What to produce: In the data that follows, how many lines include the string "potential"? Answer with the number alone.

Supplied entries:
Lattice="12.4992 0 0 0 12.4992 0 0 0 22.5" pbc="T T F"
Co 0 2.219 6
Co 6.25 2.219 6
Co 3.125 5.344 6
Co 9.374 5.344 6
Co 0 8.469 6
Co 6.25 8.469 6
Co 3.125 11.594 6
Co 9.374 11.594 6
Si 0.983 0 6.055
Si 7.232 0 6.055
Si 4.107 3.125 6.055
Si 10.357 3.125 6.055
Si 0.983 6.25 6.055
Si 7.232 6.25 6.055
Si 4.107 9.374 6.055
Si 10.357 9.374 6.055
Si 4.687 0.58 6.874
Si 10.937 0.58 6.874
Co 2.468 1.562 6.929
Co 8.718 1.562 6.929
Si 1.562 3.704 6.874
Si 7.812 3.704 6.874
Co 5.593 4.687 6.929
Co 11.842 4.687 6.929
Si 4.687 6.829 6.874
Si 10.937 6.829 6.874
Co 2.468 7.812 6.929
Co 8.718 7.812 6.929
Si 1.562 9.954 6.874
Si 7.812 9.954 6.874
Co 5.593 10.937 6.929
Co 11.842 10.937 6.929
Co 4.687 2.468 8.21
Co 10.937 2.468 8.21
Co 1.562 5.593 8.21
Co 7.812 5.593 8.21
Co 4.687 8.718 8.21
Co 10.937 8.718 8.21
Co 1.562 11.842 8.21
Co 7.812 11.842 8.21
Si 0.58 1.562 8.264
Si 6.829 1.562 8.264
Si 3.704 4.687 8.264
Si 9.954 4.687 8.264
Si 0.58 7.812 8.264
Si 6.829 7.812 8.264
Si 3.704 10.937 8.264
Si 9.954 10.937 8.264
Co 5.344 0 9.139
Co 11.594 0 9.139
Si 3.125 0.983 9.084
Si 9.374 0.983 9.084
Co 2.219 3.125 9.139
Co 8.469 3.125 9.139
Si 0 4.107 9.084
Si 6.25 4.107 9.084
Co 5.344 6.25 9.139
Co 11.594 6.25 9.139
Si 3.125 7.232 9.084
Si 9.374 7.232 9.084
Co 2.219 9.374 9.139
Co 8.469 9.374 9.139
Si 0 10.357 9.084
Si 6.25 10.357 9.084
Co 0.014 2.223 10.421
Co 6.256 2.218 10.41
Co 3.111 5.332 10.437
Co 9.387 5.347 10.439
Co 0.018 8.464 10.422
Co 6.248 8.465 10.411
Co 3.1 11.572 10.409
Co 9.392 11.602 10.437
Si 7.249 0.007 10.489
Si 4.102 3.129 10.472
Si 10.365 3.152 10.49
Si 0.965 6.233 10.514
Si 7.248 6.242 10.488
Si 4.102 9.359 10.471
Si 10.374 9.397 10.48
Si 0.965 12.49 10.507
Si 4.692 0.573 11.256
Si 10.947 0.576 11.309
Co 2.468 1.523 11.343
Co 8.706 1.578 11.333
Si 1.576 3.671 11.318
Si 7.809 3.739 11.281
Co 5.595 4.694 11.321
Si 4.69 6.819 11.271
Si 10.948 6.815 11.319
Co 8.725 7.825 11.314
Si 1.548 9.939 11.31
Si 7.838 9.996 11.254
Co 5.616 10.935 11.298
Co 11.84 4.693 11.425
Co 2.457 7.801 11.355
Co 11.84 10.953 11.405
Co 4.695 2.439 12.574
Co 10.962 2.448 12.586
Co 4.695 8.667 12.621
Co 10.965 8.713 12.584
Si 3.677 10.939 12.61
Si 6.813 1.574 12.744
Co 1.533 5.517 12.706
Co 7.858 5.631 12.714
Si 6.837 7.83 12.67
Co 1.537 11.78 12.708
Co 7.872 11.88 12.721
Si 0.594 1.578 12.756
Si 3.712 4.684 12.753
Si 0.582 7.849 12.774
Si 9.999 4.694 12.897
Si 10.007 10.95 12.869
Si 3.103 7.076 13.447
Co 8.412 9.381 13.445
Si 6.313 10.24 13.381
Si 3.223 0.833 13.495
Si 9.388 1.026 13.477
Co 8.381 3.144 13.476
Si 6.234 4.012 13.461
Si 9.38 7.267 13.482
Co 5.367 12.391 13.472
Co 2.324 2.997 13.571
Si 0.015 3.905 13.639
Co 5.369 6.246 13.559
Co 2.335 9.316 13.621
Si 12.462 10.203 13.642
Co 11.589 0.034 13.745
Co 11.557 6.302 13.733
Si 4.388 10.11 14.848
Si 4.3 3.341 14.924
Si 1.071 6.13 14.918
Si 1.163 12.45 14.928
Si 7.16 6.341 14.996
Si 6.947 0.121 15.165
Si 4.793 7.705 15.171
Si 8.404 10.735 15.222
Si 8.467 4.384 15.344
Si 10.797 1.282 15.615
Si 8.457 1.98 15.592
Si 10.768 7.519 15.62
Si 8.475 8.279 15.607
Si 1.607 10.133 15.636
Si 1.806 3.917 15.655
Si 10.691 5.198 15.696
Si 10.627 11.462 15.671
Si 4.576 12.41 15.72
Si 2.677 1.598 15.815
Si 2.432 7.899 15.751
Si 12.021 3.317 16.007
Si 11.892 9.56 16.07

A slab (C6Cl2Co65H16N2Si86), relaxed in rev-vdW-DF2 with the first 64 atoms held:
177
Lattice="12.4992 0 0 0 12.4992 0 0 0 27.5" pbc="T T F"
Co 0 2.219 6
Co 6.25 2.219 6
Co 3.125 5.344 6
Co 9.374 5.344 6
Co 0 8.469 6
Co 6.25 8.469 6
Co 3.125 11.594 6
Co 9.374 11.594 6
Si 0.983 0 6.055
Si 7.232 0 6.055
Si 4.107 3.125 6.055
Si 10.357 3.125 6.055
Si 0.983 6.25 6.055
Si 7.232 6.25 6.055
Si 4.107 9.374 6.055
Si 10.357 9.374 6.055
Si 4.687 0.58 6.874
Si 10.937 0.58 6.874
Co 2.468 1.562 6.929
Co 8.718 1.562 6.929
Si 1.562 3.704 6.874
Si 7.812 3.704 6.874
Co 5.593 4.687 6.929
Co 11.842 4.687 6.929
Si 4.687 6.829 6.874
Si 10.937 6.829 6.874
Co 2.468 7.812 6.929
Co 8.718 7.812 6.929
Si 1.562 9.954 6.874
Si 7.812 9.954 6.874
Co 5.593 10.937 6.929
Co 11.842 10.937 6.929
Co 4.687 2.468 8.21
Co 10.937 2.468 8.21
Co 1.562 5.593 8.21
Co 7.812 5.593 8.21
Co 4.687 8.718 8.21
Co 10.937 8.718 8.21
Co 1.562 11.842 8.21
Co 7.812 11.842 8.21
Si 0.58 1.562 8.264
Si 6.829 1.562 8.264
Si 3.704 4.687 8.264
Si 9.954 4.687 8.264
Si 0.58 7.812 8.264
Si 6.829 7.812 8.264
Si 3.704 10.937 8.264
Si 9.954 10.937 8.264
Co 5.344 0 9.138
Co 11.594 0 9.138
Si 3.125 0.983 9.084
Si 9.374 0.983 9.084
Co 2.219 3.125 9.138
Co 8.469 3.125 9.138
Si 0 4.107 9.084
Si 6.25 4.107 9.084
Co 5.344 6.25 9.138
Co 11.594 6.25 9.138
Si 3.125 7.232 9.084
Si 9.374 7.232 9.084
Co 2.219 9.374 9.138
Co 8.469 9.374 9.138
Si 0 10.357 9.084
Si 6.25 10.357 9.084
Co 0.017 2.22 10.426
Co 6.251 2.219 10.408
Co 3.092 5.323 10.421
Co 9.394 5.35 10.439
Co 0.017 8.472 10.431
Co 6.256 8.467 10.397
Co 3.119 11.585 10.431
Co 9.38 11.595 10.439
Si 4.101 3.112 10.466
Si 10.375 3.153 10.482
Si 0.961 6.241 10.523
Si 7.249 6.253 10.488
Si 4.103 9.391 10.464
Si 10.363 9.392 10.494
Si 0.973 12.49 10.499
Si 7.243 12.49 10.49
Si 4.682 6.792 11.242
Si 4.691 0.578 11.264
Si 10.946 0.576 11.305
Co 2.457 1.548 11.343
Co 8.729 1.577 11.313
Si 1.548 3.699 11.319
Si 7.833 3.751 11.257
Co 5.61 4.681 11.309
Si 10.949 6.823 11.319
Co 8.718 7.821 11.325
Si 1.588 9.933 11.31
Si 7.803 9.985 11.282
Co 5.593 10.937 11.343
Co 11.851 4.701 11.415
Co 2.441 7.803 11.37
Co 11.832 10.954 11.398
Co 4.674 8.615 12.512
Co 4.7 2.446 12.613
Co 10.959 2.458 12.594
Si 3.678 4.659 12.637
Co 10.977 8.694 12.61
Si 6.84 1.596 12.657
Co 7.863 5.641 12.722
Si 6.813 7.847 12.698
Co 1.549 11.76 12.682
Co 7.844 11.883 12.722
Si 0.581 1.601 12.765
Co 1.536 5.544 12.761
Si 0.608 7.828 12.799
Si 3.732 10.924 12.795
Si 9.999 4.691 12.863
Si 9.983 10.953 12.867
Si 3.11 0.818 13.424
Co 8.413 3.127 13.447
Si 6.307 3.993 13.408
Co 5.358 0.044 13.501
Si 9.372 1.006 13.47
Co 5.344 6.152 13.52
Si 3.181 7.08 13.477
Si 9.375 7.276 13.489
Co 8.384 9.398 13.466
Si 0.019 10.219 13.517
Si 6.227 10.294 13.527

* * *

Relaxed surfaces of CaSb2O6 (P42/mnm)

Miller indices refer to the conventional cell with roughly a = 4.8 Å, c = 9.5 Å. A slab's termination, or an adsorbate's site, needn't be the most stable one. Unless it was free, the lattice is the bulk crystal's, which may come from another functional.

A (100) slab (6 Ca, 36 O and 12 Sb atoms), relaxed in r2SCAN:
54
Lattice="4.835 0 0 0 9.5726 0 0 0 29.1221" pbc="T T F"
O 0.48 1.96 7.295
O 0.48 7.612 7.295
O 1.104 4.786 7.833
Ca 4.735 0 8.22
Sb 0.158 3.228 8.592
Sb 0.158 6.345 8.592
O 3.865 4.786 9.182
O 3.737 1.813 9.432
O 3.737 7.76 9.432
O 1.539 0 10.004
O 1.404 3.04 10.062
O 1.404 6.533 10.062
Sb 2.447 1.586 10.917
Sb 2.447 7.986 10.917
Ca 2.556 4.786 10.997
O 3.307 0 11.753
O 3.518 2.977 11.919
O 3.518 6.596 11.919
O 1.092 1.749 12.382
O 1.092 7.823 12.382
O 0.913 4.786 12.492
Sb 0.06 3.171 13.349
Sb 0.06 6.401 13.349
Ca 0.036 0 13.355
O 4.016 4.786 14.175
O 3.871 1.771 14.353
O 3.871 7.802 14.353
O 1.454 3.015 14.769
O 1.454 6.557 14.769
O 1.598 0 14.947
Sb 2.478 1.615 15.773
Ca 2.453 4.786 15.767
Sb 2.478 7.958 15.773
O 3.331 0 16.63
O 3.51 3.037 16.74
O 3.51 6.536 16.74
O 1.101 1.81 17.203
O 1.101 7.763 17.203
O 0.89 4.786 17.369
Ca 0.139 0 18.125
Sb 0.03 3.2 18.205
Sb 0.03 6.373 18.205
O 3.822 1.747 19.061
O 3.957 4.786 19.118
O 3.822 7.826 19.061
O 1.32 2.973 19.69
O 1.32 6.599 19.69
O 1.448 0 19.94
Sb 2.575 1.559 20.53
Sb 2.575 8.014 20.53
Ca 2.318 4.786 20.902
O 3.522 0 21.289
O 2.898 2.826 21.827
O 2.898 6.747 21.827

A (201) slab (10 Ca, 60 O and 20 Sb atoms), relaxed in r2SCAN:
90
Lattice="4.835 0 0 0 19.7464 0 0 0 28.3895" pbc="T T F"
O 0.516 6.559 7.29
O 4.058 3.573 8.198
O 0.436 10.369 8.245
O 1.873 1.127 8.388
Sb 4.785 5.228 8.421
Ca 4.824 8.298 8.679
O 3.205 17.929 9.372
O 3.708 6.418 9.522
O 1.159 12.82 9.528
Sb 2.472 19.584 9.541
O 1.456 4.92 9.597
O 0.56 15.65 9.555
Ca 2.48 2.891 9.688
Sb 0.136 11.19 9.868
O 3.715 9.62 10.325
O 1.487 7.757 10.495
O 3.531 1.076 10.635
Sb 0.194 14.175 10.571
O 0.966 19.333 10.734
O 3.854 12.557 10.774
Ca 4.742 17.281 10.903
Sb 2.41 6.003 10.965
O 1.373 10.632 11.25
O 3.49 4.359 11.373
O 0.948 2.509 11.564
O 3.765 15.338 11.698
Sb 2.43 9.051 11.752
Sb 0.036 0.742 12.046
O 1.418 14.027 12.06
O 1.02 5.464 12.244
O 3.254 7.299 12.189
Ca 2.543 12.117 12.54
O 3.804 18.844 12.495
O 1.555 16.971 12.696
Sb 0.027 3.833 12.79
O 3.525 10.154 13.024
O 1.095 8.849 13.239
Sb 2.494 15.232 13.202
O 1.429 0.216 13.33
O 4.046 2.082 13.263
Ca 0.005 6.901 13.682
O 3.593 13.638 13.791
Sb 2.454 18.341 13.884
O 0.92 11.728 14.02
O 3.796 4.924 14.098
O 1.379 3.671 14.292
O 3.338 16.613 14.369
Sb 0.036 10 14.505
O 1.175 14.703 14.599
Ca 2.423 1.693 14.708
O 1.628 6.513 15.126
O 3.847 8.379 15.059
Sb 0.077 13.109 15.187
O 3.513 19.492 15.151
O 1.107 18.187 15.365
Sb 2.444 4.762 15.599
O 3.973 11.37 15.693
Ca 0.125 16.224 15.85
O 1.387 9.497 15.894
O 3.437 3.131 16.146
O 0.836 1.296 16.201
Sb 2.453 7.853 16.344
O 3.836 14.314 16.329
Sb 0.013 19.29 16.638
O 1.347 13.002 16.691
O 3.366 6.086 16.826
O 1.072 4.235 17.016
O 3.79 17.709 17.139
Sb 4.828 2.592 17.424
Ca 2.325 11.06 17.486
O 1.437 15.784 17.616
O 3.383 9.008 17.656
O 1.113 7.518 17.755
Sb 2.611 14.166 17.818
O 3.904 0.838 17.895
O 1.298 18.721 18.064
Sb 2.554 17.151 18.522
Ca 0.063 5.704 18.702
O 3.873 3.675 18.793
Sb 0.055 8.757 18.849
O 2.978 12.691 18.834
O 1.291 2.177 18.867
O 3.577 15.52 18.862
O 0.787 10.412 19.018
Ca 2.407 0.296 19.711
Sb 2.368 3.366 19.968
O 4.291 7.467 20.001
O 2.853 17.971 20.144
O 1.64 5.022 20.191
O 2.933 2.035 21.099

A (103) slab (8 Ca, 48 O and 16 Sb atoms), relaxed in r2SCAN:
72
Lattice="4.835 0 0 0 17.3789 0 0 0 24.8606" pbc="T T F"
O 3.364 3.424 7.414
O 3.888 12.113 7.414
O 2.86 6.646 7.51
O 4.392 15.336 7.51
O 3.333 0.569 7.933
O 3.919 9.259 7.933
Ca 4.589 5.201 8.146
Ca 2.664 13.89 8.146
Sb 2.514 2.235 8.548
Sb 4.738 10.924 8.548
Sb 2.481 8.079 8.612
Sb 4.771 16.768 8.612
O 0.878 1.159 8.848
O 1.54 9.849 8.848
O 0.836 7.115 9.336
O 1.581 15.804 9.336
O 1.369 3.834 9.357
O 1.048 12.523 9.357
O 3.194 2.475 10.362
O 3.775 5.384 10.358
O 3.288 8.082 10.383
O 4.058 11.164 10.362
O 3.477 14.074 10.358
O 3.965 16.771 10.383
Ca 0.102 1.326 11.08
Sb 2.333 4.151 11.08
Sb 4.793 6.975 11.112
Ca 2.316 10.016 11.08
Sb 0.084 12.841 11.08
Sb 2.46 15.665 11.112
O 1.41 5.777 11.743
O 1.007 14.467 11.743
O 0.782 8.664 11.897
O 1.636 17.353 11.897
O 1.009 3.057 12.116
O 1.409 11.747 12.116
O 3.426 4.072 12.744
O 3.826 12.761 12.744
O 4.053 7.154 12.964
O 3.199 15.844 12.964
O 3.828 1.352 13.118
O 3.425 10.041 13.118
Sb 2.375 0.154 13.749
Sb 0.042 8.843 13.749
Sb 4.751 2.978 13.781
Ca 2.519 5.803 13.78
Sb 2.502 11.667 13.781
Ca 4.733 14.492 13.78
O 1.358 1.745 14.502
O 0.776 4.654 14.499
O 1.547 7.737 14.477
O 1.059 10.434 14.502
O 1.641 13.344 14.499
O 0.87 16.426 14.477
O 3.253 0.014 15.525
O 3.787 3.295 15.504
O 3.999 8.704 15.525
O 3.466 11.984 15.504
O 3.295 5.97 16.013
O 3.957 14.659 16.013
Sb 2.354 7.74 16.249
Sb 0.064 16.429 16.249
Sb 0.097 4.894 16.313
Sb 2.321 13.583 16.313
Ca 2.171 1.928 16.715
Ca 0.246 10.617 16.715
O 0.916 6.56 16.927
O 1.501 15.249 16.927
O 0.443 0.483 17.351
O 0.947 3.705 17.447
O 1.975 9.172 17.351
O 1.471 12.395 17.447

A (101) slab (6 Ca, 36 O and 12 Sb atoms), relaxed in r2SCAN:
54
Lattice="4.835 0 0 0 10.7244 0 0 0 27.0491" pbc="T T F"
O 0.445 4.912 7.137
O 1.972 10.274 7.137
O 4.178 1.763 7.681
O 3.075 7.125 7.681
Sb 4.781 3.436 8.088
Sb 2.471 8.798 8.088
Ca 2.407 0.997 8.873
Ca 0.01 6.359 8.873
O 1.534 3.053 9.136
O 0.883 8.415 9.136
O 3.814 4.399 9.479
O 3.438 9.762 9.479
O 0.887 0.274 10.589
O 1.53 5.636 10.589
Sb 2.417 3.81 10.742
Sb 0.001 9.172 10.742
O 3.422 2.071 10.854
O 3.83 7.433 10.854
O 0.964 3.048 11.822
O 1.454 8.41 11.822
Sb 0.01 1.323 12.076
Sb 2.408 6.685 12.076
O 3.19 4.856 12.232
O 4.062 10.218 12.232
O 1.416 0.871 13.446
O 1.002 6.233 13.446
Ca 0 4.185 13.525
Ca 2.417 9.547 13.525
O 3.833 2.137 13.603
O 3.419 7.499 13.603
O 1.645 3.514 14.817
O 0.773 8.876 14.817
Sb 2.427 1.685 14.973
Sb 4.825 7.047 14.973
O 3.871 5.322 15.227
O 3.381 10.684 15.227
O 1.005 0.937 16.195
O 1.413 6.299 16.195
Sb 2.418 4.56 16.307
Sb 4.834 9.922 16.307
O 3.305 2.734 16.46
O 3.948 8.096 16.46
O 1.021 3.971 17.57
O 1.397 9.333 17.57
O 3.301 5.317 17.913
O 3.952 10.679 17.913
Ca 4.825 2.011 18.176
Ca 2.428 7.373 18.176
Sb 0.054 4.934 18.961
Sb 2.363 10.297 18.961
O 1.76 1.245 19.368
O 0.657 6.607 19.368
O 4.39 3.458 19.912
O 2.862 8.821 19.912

--

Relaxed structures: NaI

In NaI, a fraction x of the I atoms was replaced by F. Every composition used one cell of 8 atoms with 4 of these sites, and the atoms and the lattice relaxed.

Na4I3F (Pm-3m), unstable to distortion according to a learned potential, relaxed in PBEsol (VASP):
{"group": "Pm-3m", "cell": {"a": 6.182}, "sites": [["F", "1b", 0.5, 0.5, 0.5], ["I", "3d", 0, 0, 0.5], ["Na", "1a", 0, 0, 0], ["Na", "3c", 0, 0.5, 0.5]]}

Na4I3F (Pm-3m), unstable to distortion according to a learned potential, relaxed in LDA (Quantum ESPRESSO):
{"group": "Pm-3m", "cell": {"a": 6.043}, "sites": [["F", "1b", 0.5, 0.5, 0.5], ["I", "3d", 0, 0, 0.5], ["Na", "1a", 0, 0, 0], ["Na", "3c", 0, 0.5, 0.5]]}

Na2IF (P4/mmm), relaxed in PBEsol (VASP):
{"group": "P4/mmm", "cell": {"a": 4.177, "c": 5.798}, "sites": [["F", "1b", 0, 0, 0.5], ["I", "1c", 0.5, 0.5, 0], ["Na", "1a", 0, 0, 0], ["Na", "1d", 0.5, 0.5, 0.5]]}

Task solution: 2